We’ve all been there. We have all dreamt up the most repulsive, degrading, dehumanising and painful punishments to bestow on these people while politely gnashing our teeth and smiling in absolute silence.

On the causeway, it’s similar but the border guards that call the shots. I’ve heard a story that having queued for an hour a non-Saudi was turned away to return to the mainland purely because the guard wasn't processing foreigners that day. You are at the mercy of the guards’ whims and moods. 

Everything moves at their pace. Their pace is set to “terminally slow”.

So. Off we go. Take passports. Shuffle passports. Take fee 50 SAR payment. Count fee payment. Recount fee payment. Look confused. Take pencil to work out change from a 100 SAR note. Look for pad to write it down. Find pad. Can’t find pencil they just had. Look everywhere. Walk away to borrow pencil from colleague. Come back and take pad to colleague as deposit on the pencil loan. Look troubled. Play with phone. Maybe phone a friend. Remembers passports. Looks at passports. Stamps passports. Returns pencil to colleague. Looks at pad. Decides to believe “phone a friend advice” and gives 50 SAR change. Looks nervous and waves you on.

Then you go through Customs.

Park car in bay. Open doors and boot. Guard looks in back of car. Reluctantly says “hello” to occupants. Stares in boot. For ages. Even if the boot is empty. Considers whether there is duty to be paid on stale, hot, stagnant air transported across the border in boot of car. Sends you on your way in a manner suggesting that you have imposed on their time rather than the other way round.

Then you reach the same posts in Bahrain. Thankfully, they have a slightly higher setting of “slow”.

All the while, between the various posts, you lean on the horn, frantically shift lanes and cut up as many fellow drivers as you can in the vain hope that you will find the new, keen guard who hasn’t yet been broken by sitting in a hot box for 10 hours shifts 6 days a week and still has a bit of “pace” and enthusiasm for the job in hand.

Francis planned well and we go through in 40 minutes.

But those 40 minutes drag into hours when you are listening to American hit radio. It’s Monday morning. I don’t want eternally chirpy DJs in my life introducing me to Coldplay. I want coffee.

So I reach Bahrain with ten minutes to spare before my appointment.

Thirty minutes later, my work is done and it is time to go home. Except that I have agreed to collect a friend who popped over to Bahrain last Thursday and needs to return to Saudi Arabia to work. We’re a bit late and he calls to say that he is no longer at his hotel but has gone to an Irish/American diner for breakfast.

The Broken


Before I travelled to the Middle East my mate Alex made the observation that I would invariably bump into and meet British expats who were only over here because they are slightly “broken”. I believed it right away and believed it out of hand. I mean, I can hardly say that I am not “broken’. As previous posts have strongly hinted I have only come here to make a break and a change; to shake myself up and most definitely and specifically not work for my previous employer.

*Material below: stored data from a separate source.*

Relaxed structures: Mn4Co2SiGe

In Mn4Co2SiGe, every Ge atom was replaced by Ga, Sn or Pb. Each began in the structure of Mn4Co2SiGe, and the atoms and the lattice relaxed within its symmetry.

Mn4Co2SnSi (P-4m2), held on the lattice of Mn4Co2SiGe, spin-polarized, relaxed in PBEsol (VASP):
{"group": "P-4m2", "cell": {"a": 3.953, "c": 5.614}, "sites": [["Co", "2g", 0, 0.5, 0.7681], ["Mn", "1a", 0, 0, 0], ["Mn", "1c", 0.5, 0.5, 0.5], ["Mn", "2g", 0, 0.5, 0.2267], ["Si", "1b", 0.5, 0.5, 0], ["Sn", "1d", 0, 0, 0.5]]}

Relaxed structures: I41/amd TiO2(101) on F-43m BN(110)

2 cells of TiO2(101) on 4 of BN(110), with [010] along [001]; the film is strained by −0.3% and −4.6% in the plane and +2.9% along its normal. The learned potential PET-MAD placed the film on the substrate, for up to three pairs of terminations. DFT then relaxed up to 6 Å on each side of the interface, with the rest of the substrate held and the rest of the film rigid, and the same atoms of each slab alone.

The strained slab of I41/amd TiO2(101) alone (48 O and 24 Ti atoms), relaxed in r2SCAN+rVV10:
72
Lattice="0 3.6106 0 -10.2122 0 0 0 0 33.6" pbc="T T F"
O -2.825 1.581 6.634
O -7.931 3.386 6.634
O -10.152 1.58 7.108
O -5.045 3.385 7.108
Ti -4.462 1.579 7.402
Ti -9.568 3.384 7.402
Ti -1.748 1.58 8.132
Ti -6.854 3.385 8.133
O -6.363 1.58 8.197
O -1.257 3.385 8.197
O -3.581 1.577 8.966
O -8.687 3.382 8.967
O -1.406 1.581 10.202
O -6.513 3.386 10.202
Ti -3.154 1.576 10.926
Ti -8.26 3.382 10.926
O -8.754 1.576 10.981
O -3.648 3.382 10.981
O -5.032 1.578 11.779
O -10.138 3.383 11.779
Ti -0.397 1.577 11.862
Ti -5.503 3.383 11.862
O -2.181 1.563 12.559
O -7.287 3.369 12.559
O -0.01 1.59 13.804
O -5.116 3.395 13.804
Ti -1.796 1.576 14.497
Ti -6.902 3.382 14.497
O -7.354 1.578 14.625
O -2.248 3.383 14.625
O -3.655 1.577 15.353
O -8.761 3.382 15.353
Ti -9.215 1.577 15.48
Ti -4.108 3.383 15.48
O -0.786 1.563 16.177
O -5.892 3.369 16.177
O -8.828 1.59 17.422
O -3.721 3.395 17.422
Ti -0.401 1.576 18.115
Ti -5.507 3.382 18.115
O -5.959 1.578 18.243
O -0.853 3.383 18.243
O -2.26 1.577 18.971
O -7.366 3.382 18.971
Ti -7.82 1.577 19.098
Ti -2.713 3.383 19.098
O -9.603 1.563 19.795
O -4.497 3.369 19.795
O -7.433 1.59 21.04
O -2.326 3.395 21.04
Ti -9.218 1.576 21.733
Ti -4.112 3.382 21.733
O -4.564 1.578 21.861
O -9.67 3.383 21.861
O -0.87 1.58 22.59
O -5.976 3.385 22.59
Ti -6.457 1.581 22.673
Ti -1.351 3.386 22.673
O -8.2 1.577 23.398
O -3.093 3.382 23.398
O -6.028 1.579 24.627
O -0.922 3.385 24.627
O -3.258 1.579 25.392
O -8.364 3.384 25.392
Ti -7.86 1.577 25.465
Ti -2.754 3.383 25.465
Ti -5.138 1.58 26.187
Ti -0.032 3.385 26.187
O -9.669 1.581 26.502
O -4.563 3.386 26.502
O -6.787 1.582 26.959
O -1.681 3.387 26.959

Relaxed crystal structures

P (R-3m), relaxed in vdW-DF3-opt2:
{"group": "R-3m", "cell": {"a": 3.477, "c": 9.181}, "sites": [["P", "6c", 0, 0, 0.2297]]}

CsRhP (P4/nmm), relaxed in vdW-DF3-opt2:
{"group": "P4/nmm", "origin": 2, "cell": {"a": 3.956, "c": 11.649}, "sites": [["Cs", "2c", 0.25, 0.25, 0.2873], ["Rh", "2a", 0.75, 0.25, 0], ["P", "2c", 0.25, 0.25, 0.8911]]}

NaSn2P2 (R-3m), relaxed in vdW-DF3-opt2:
{"group": "R-3m", "cell": {"a": 3.914, "c": 27.112}, "sites": [["Na", "3a", 0, 0, 0], ["Sn", "6c", 0, 0, 0.2128], ["P", "6c", 0, 0, 0.4058]]}

Ca3Cu2Pb2P4 (P-3m1), relaxed in vdW-DF3-opt2:
{"group": "P-3m1", "cell": {"a": 4.035, "c": 17.299}, "sites": [["Ca", "1a", 0, 0, 0], ["Ca", "2c", 0, 0, 0.2242], ["Cu", "2d", "1/3", "2/3", 0.1131], ["Pb", "2d", "1/3", "2/3", 0.5905], ["P", "2d", "1/3", "2/3", 0.3232], ["P", "2d", "1/3", "2/3", 0.8883]]}

Ca3Cu2Pb2P4 (R-3m), relaxed in vdW-DF3-opt2:
{"group": "R-3m", "cell": {"a": 4.048, "c": 51.308}, "sites": [["Ca", "3a", 0, 0, 0], ["Ca", "6c", 0, 0, 0.0753], ["Cu", "6c", 0, 0, 0.3713], ["Pb", "6c", 0, 0, 0.8041], ["P", "6c", 0, 0, 0.442], ["P", "6c", 0, 0, 0.7043]]}

LiSn2P2 (R-3m), relaxed in vdW-DF3-opt2:
{"group": "R-3m", "cell": {"a": 3.88, "c": 25.016}, "sites": [["Li", "3a", 0, 0, 0], ["Sn", "6c", 0, 0, 0.2167], ["P", "6c", 0, 0, 0.3964]]}

CsIrP (P4/nmm), relaxed in vdW-DF3-opt2:
{"group": "P4/nmm", "origin": 2, "cell": {"a": 3.973, "c": 11.634}, "sites": [["Cs", "2c", 0.25, 0.25, 0.2871], ["Ir", "2a", 0.75, 0.25, 0], ["P", "2c", 0.25, 0.25, 0.8896]]}

CaSn2P2 (R-3m), relaxed in vdW-DF3-opt2:
{"group": "R-3m", "cell": {"a": 4.049, "c": 25.866}, "sites": [["Ca", "3a", 0, 0, 0], ["Sn", "6c", 0, 0, 0.2132], ["P", "6c", 0, 0, 0.401]]}

Relaxed structures: La3FeSn

In La3FeSn, every La atom was replaced by Sc or Sm. Each began in the structure of La3FeSn, and the atoms and the lattice relaxed within its symmetry.

La3FeSn (P4mm), relaxed in PBEsol (VASP):
{"group": "P4mm", "cell": {"a": 5.172, "c": 5.148}, "sites": [["Fe", "1a", 0, 0, 0.4576], ["La", "1a", 0, 0, 0.9958], ["La", "2c", 0, 0.5, 0.4906], ["Sn", "1b", 0.5, 0.5, 0.9873]]}

Relaxed structures: RbNa2As

In RbNa2As, every As atom was replaced by P or Bi. Each began in the structure of RbNa2As, and the atoms and the lattice relaxed within its symmetry.

RbNa2As (R-3m), relaxed in PBEsol (VASP) (doubtful: two programs disagree under PBEsol):
{"group": "R-3m", "cell": {"a": 5.019, "c": 16.65}, "sites": [["As", "3b", 0, 0, 0.5], ["Na", "6c", 0, 0, 0.2077], ["Rb", "3a", 0, 0, 0]]}

RbNa2As (R-3m), relaxed in r2SCAN (VASP) (doubtful: two programs disagree under PBEsol):
{"group": "R-3m", "cell": {"a": 5.016, "c": 17.011}, "sites": [["As", "3b", 0, 0, 0.5], ["Na", "6c", 0, 0, 0.2043], ["Rb", "3a", 0, 0, 0]]}

RbNa2As (R-3m), relaxed in LDA (GPAW):
{"group": "R-3m", "cell": {"a": 4.939, "c": 15.795}, "sites": [["As", "3b", 0, 0, 0.5], ["Na", "6c", 0, 0, 0.2117], ["Rb", "3a", 0, 0, 0]]}

RbNa2As (R-3m), relaxed in BEEF-vdW (VASP):
{"group": "R-3m", "cell": {"a": 5.099, "c": 17.965}, "sites": [["As", "3b", 0, 0, 0.5], ["Na", "6c", 0, 0, 0.2011], ["Rb", "3a", 0, 0, 0]]}

RbNa2P (R-3m), unstable to distortion according to a learned potential, relaxed in PBEsol (VASP) (doubtful: two programs disagree under PBEsol):
{"group": "R-3m", "cell": {"a": 4.894, "c": 16.654}, "sites": [["Na", "6c", 0, 0, 0.2053], ["P", "3b", 0, 0, 0.5], ["Rb", "3a", 0, 0, 0]]}

RbNa2P (R-3m), unstable to distortion according to a learned potential, relaxed in r2SCAN (VASP) (doubtful: two programs disagree under PBEsol):
{"group": "R-3m", "cell": {"a": 4.903, "c": 16.884}, "sites": [["Na", "6c", 0, 0, 0.2034], ["P", "3b", 0, 0, 0.5], ["Rb", "3a", 0, 0, 0]]}

RbNa2P (R-3m), unstable to distortion according to a learned potential, relaxed in LDA (GPAW):
{"group": "R-3m", "cell": {"a": 4.817, "c": 15.969}, "sites": [["Na", "6c", 0, 0, 0.2079], ["P", "3b", 0, 0, 0.5], ["Rb", "3a", 0, 0, 0]]}

RbNa2P (R-3m), unstable to distortion according to a learned potential, relaxed in BEEF-vdW (VASP):
{"group": "R-3m", "cell": {"a": 4.955, "c": 17.727}, "sites": [["Na", "6c", 0, 0, 0.2006], ["P", "3b", 0, 0, 0.5], ["Rb", "3a", 0, 0, 0]]}

RbNa2Bi (started in Fm-3m), relaxed in LDA (GPAW):
{"group": "R-3m", "cell": {"a": 5.513, "c": 13.499}, "sites": [["Bi", "3b", 0, 0, 0.5], ["Na", "6c", 0, 0, 0.2501], ["Rb", "3a", 0, 0, 0]]}

RbNa2Bi (Fm-3m), relaxed in BEEF-vdW (VASP):
{"group": "Fm-3m", "cell": {"a": 8.185}, "sites": [["Bi", "4b", 0, 0, 0.5], ["Na", "8c", 0.25, 0.25, 0.25], ["Rb", "4a", 0, 0, 0]]}

RbNa2P (R-3m), held on the lattice of RbNa2As, relaxed in HSE06 (VASP):
{"group": "R-3m", "cell": {"a": 5.031, "c": 17.177}, "sites": [["Na", "6c", 0, 0, 0.201], ["P", "3b", 0, 0, 0.5], ["Rb", "3a", 0, 0, 0]]}

RbNa2P (R-3m), held on the lattice of RbNa2As, relaxed in PBEsol (VASP):
{"group": "R-3m", "cell": {"a": 5.018, "c": 16.665}, "sites": [["Na", "6c", 0, 0, 0.2048], ["P", "3b", 0, 0, 0.5], ["Rb", "3a", 0, 0, 0]]}

RbNa2P (R-3m), held on the lattice of RbNa2As, relaxed in r2SCAN (VASP):
{"group": "R-3m", "cell": {"a": 5.016, "c": 17.013}, "sites": [["Na", "6c", 0, 0, 0.2011], ["P", "3b", 0, 0, 0.5], ["Rb", "3a", 0, 0, 0]]}

RbNa2P (R-3m), held on the lattice of RbNa2As, relaxed in LDA (GPAW):
{"group": "R-3m", "cell": {"a": 4.94, "c": 15.744}, "sites": [["Na", "6c", 0, 0, 0.2092], ["P", "3b", 0, 0, 0.5], ["Rb", "3a", 0, 0, 0]]}

RbNa2P (R-3m), held on the lattice of RbNa2As, relaxed in BEEF-vdW (VASP):
{"group": "R-3m", "cell": {"a": 5.098, "c": 17.972}, "sites": [["Na", "6c", 0, 0, 0.1974], ["P", "3b", 0, 0, 0.5], ["Rb", "3a", 0, 0, 0]]}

So we arrive at the diner to discover that G has been there since it opened and that breakfast consists of Heineken. It is soon apparent that – excluding a mushroom quiche and a steak and kidney pie from a supermarket opposite the diner - most meals since Thursday have had a similar liquid consistency. G is maudlin. G is aware that alcohol does that after a while. G is keen that – whilst he knows he must return – he ekes out the last of the Eid holiday.

It’s Monday morning. It’s 10:50am. I am drinking Heineken for breakfast.




This is Bahrain.

Francis is dispatched to the hotel to collect his luggage but not before he, too, has a swift pint. The timing of sending Francis away is transparently engineered in to get another pint in and so prolong the departure time a little more. G and I discuss what is like to be part of the ‘broken’ set. We touch on events that have led to us working in Saudi Arabia and result in us sitting in a bar drinking beer at 11:20 in the morning. Not particularly deep but relatively honest.

I note to G that I have things that I want to do in the afternoon so will have to leave soon. I argue that my intention is to return for a couple of nights later in the week and have a proper explore. G cannot join me next weekend, so this information spurs him into action to take me on a tour of the best spots so that I know where to come later on…

It’s Monday. It’s not even midday. I am three pints down and starting a pub crawl.


Oh Jeez. Is this Bahrain?

I follow a musician and fine fellow of a man on Facebook and Twitter by the name of Keith Top of the Pops. 

Here he is, here. In this video... With a guitar and loads of his friends. Look. Here:



Most of his status updates include the word ‘Wetherspoons’. I think he would like Bahrain. All the bars serve cider. So on a Monday, without any intention to do so, I appear to be on a pub crawl. I feel as if I am living in the shadow of Keith Top of the Pops life. Except – that even with my dark glasses - I am, inevitably less cool.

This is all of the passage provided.